Centre for Dominican Studies of Dacia
Dominicans in Dacia : The role of Friars Preachers in medieval Scandinavian society
Presentation of planned postdoctoral project by Johnny Grandjean Gøgsig Jakobsen, supported by the Danish Research Council of Culture and Communication (Forskningsrådet for Kultur og Kommunikation) for two years, affiliated to the Department of Scandinavian Research, University of Copenhagen 2009-2013.
The
aim of my postdoctoral project is to analyse and identify ‘The role of
Friars Preachers in medieval Scandinavian Society’. The Order of Preachers,
today better known as Dominicans, arrived in Scandinavia in the 1220s and
remained here for the next 300 years until the friars were forced to leave due
to the Lutheran Reformation. By that time, 31 Dominican convents existed in
Scandinavia, constituting the province of Dacia. Unlike brethren of the
old monastic orders, Dominican friars were expected to interact with the
surrounding society as much as possible, helping people become better
Christians. Furthermore, as mendicants - i.e. without owning rent-giving
property - the friars were forced by their own constitutions to keep an
extraordinary close contact to their lay and ecclesiastical neighbours in order
to survive. This extroverted focus, both out of ideal and necessity, combined
with the number of convents, often located in ecclesiastical and economical
urban centres, made the Friars Preachers an important factor in various ways in
the society of high and late medieval Scandinavia. It is this many-sided role in
society that my project wishes to clarify.
The
project is based on a complete and systematic registration of all published
written evidence from the Middle Ages mentioning Dominican friars or their
priories in Scandinavia. This registration, which constitutes an important part
of the project itself, is already done for Denmark as part of my PhD, but
remains for the rest of Scandinavia. The registered material will be analysed
for a number of themes concerning the everyday role of Dominican friars in
medieval Scandinavia, and thus their importance and potential influence on the
local, regional and national society in which they took part. The themes include
Dominican preaching and hearing of confessions, rural terminatione (i.e.
the friars’ activities outside their home towns), public access to and use of
Dominican churches and priories, relations between Dominican convents and
various groups of society, the socio-political importance of having a mendicant
priory in town, the physical location of priories within the urban geography,
Dominican possession of real estate, and the friars’ participation in local
inquisitions, crusades and missionary activities. Finally, I will take on the
question of the Dominicans as possible “agents of Europeanisation” in
Scandinavia in regard of transmitting new ideas, rituals and systems from
Continental Europe to the North - and perhaps to some degree vice versa.

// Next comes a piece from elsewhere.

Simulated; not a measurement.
{"formula": "Na2CeSbS4", "space_group": "P2/m", "property": "band gap", "method": {"name": "HSE06, without phonons or spin–orbit coupling", "program": "dft", "known_error": "We have no test on such magnets, and in our tests on 44 magnetic insulators of 3d metals HSE06 missed the measured gap by 0.7 eV on average."}, "notes": ["Whether the gap is direct is judged in the zone of the magnetic cell, which is twice as large as the crystal's primitive cell and folds its bands.", "Spin–orbit coupling, which is left out, splits a partly filled f shell, and may change this gap markedly.", "The remaining notes are on the crystal's structure and ground state.", "r²SCAN leaves the 4f electron of trivalent Ce at the Fermi level, which can make an insulator a metal. A partly filled 4f shell has several states in r²SCAN, and a calculation can end in one that is up to 0.1 eV per atom above the lowest.", "r²SCAN can choose the wrong magnetic order, or give one to a crystal that really has none."], "caution": "The crystal's structure or ground state is in some doubt; see the notes after the results.", "structure": {"cell": {"a": 7.037, "b": 4.072, "c": 7.071, "beta": 109.45}, "sites": [["Na", "1a", 0, 0, 0], ["Na", "1f", 0, 0.5, 0.5], ["Ce", "1e", 0.5, 0.5, 0], ["Sb", "1g", 0.5, 0, 0.5], ["S", "2m", 0.2658, 0, 0.747], ["S", "2n", 0.2675, 0.5, 0.2624]], "relaxed_in": "r²SCAN", "starting_structure": "a calculated one from the Alexandria database"}, "values": {"band_gap_eV": 1.95, "gap_type": "indirect", "least_direct_gap_eV": 2.13, "band_gap_with_spin_orbit_eV": null}, "ground_state": {"method": "r²SCAN", "program": "dft", "energy_above_hull_meV_per_atom": 33, "band_gap_eV": 0.5, "band_gap_with_spin_orbit_eV": 0.44, "magnetic_order": "antiferromagnetic", "kind_of_order_is_decided_in_this_method": false}, "notes_on_the_results": {"notes": ["HSE06 with spin–orbit coupling isn't set up here for magnets. The change that the coupling makes in r²SCAN would leave a gap of 1.89 eV, but what it does to this partly filled shell there needn't hold in HSE06.", "The remaining notes are on the crystal's structure and ground state.", "The magnetic order is undecided, since the lowest states are too close to rank with confidence.", "The gap depends on the order: in r²SCAN and on the same k-points, another state, with a net moment of 1.0 μB per formula unit, has a gap that is 0.06 eV narrower."]}, "run_times": {"this_property": ["HSE06 single point with band energies (16 atoms, 3×3×3 k-mesh, bands at 10 k-points, spin-polarised): 12 min on 16 vCPUs (Intel Xeon)."]}}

In each thematic chapter, related scholarly traditions will be presented
and held up against the actual Scandinavian evidence. As an important part of
the study, the Scandinavian observations will be compared to related studies
from other Dominican provinces of Northern Europe. This comparative analysis has
several aspects. It aims to contribute to recent scholarly attempts to place
Scandinavian medieval history in a larger European context. On a more practical
term, by comparing the Nordic evidence with observations from the rest of
Northern Europe, it is possible to increase the total amount of observations and
thereby the general validity of the derived interpretations. In addition, we can
look for possible differences between the provinces in order to judge whether
Dominican influence on North European society and culture can be regarded as
uniform or regionally varied and perhaps even locally dependent.

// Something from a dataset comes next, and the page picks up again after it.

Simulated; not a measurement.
{"formula": "Ta3NbTe8", "space_group": "R-3m", "property": "relaxed structure and formation energy", "method": {"name": "r²SCAN+rVV10", "program": "dft", "known_error": "On layered crystals in our tests, it missed measured formation enthalpies by 0.08 eV per atom and volumes by 1.9% on average. Its competing phases and elements may have used any of our builds. Put on one zero, their energies agreed within 0.13 meV per atom in nine of ten, but about one magnetic run in fifty ended in another state."}, "notes": ["A learned potential took the relaxation's first steps, and DFT finished it. No distortion of lower symmetry was looked for, except any that an order of spins or orbitals brings, so the crystal may be unstable against one.", "The values with spin–orbit coupling rest on a further run, with no atom moved and the spins started along c. All the others leave it out.", "The hull is built from a list of measured and predicted phases of these elements, in the same method. Most of those were relaxed by a learned potential and then loosely by DFT, which in a few left the potential's cell as it was.", "In our tests the cohesive energies of 22 transition metals missed by 0.4 eV per atom on average, and a compound carries its elements' errors in proportion.", "The states at the Fermi level are averaged over about 0.1 eV.", "A label such as Te1 counts that element's sites, in the structure's order.", "The formation energy is relative to bcc Ta, bcc Nb and trigonal Te.", "Our list of phases has no other structure of this formula, so none was compared."], "caution": "Some of these results are doubtful; see the notes after them.", "values": {"formation_energy_eV_per_atom": -0.419, "energy_above_hull_meV_per_atom": 40, "cohesive_energy_eV_per_atom": 4.74, "band_gap_eV": 0.0, "states_at_fermi_level_per_eV_per_atom": 0.64, "unenhanced_sommerfeld_coefficient_mJ_per_K2_per_mol_of_atoms": 1.5, "density_g_per_cm3": 8.31, "volume_Å3_per_atom": 27.58, "magnetic_order": "antiferromagnetic", "kind_of_order_is_decided_in_this_method": false, "net_moment_μB_per_formula_unit": 0.0, "formation_energy_with_spin_orbit_eV_per_atom": -0.413, "band_gap_with_spin_orbit_eV": 0.0, "states_at_fermi_level_with_spin_orbit_per_eV_per_atom": 0.62, "dimensions_of_bonding": 2, "is_polar": false, "nearest_neighbours_Å": {"Ta–Te": 2.79, "Nb–Te": 2.8}, "neighbours": {"Ta": "6 Te at 2.79 Å, 4 Ta at 3.68 Å and 2 Nb at 3.68 Å [TaTe₆ octahedron, angles 82 to 98°]", "Nb": "6 Te at 2.80 Å [NbTe₆ octahedron, angles 83 to 97°]", "Te1": "3 Ta at 2.79 Å", "Te2": "2 Ta at 2.79 Å and 1 Nb at 2.80 Å"}, "lowest_mixture_of_other_formulas": [{"formula": "TaTe2", "space_group": "C2/m", "share_of_atoms": 0.625, "formation_energy_eV_per_atom": -0.428, "structure_is_from": "the Materials Project"}, {"formula": "TaNb2Te6", "space_group": "Cm", "share_of_atoms": 0.375, "formation_energy_eV_per_atom": -0.511, "structure_is_by_analogy": true}], "energy_above_that_mixture_meV_per_atom": 40}, "structure": {"cell": {"a": 7.37, "c": 21.108}, "sites": [["Ta", "9d", 0.5, 0, 0.5], ["Nb", "3b", 0, 0, 0.5], ["Te", "6c", 0, 0, 0.2522], ["Te", "18h", 0.166, 0.834, 0.0809]], "relaxed_in": "r²SCAN+rVV10", "before_relaxation": {"source": "a calculated one from the Alexandria database", "space_group": "R-3m", "cell": {"a": 7.363, "c": 21.986}, "sites": [["Ta", "9d", 0.5, 0, 0.5], ["Nb", "3b", 0, 0, 0.5], ["Te", "6c", 0, 0, 0.2502], ["Te", "18h", 0.1661, 0.8339, 0.0829]]}}, "notes_on_the_results": {"notes": ["Through its 6 Te, Ta shares edges with 4 Ta and 2 Nb. Through its 6 Te, Nb shares edges with 6 Ta.", "The strongest bonds, judged by their lengths, form layers, and the shortest contact between those is Te–Te at 4.02 Å.", "The magnetic order is undecided, since the lowest states are too close to rank with confidence. Only some starts reach its moments, and DFT often gives such a metal moments that the real one lacks, so this one's may not be real."]}, "run_times": {"relaxation_and_ground_state": ["The learned potential PET-MAD, first guess at the structure, which DFT may not use (12 atoms): 19 s on 4 vCPUs (AMD EPYC).", "r²SCAN+rVV10 single point, 6 runs (12 atoms): from 11 s (128 k-points, light settings) to 40 s (100 k-points, spin-polarised, light settings) on 4 vCPUs (Intel Xeon), summing to 2.3 min.", "r²SCAN+rVV10 single point, 3 runs (24 atoms, spin-polarised, light settings): from 30 s (50 k-points) to 2.0 min (64 k-points) on 16 vCPUs (Intel Xeon), summing to 3.2 min.", "r²SCAN+rVV10 relaxation, 4 runs: from 24 s (12 atoms, 320 k-points, 4 steps) to 3.7 min (24 atoms, 160 k-points, spin-polarised, 4 steps) on 16 vCPUs (Intel Xeon), summing to 5.5 min.", "r²SCAN+rVV10 single point with band energies (24 atoms, 160 k-points, bands at 126 k-points, spin-polarised): 4.9 min on 16 vCPUs (Intel Xeon).", "r²SCAN+rVV10 single point with density of states (24 atoms, 36 k-points, 288-point k-mesh for the density of states, spin-polarised): 2.1 min on 16 vCPUs (Intel Xeon).", "r²SCAN+rVV10+SOC single point with density of states (24 atoms, 36 k-points, 288-point k-mesh for the density of states): 6.9 min on 16 vCPUs (Intel Xeon).", "Together these used 6.2 vCPU-hours."]}}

Finally, it is worth stressing that my project has an aim that goes
beyond the postdoctoral study itself. An important part of the project idea is
to endorse Dominican studies in Scandinavia and Northern Europe in general. The
registered and transcribed source material is to be made available on my website
initiative Centre for Dominican Studies of Dacia, initially in the form
of a Regesta with short summaries of the content of each piece of
evidence along with information about its date, its archival situation and where
it is published. On a longer perspective (i.e. not within the project period), I
plan to supplement this with an online Diplomatarium of complete
transcripts. Furthermore, bibliographies of Dominican-related literature in
Scandinavia will be listed on the website. Hopefully, this will ease the
creation of networks between interested scholars within and outside Scandinavia.
The
described postdoctoral project can be seen as an extended continuation of the
work in my PhD dissertation on “Prædikebrødrenes
samfundsrolle i middelalderens Danmark”, which I made at the
University of Southern Denmark in 2005-08. For this doctoral thesis, I did a
similar, complete registration of Dominican references in the published source
material of medieval Denmark, based on which I took up a number of the themes
mentioned above and performed a comparative analysis with studies from
especially North-Western Europe. The present postdoctoral project does, however,
go significantly further on a number of accounts. Firstly, the new project will
include the entire province of Dacia, which means an additional inclusion of the
material from Sweden, Norway, Finland, Iceland, and Tallinn. Secondly, the new
project will take up a number of questions left out of the PhD dissertation. For
instance, I want to give more attention to the relation between Nordic
Dominicans and the royal powers, where this can be said to have influenced the
general Dominican role in society. I will also dedicate a chapter to the
internal Dominican-Franciscan relations in Scandinavia, just as the inclusion of
the Dominican role as possible agents of Europeanisation is new. From my Danish
studies, it appears as if Dominican influence was particularly evident among lay
women, something which I wish to look further into in the postdoctoral project,
for which not least the Swedish material should offer promising possibilities.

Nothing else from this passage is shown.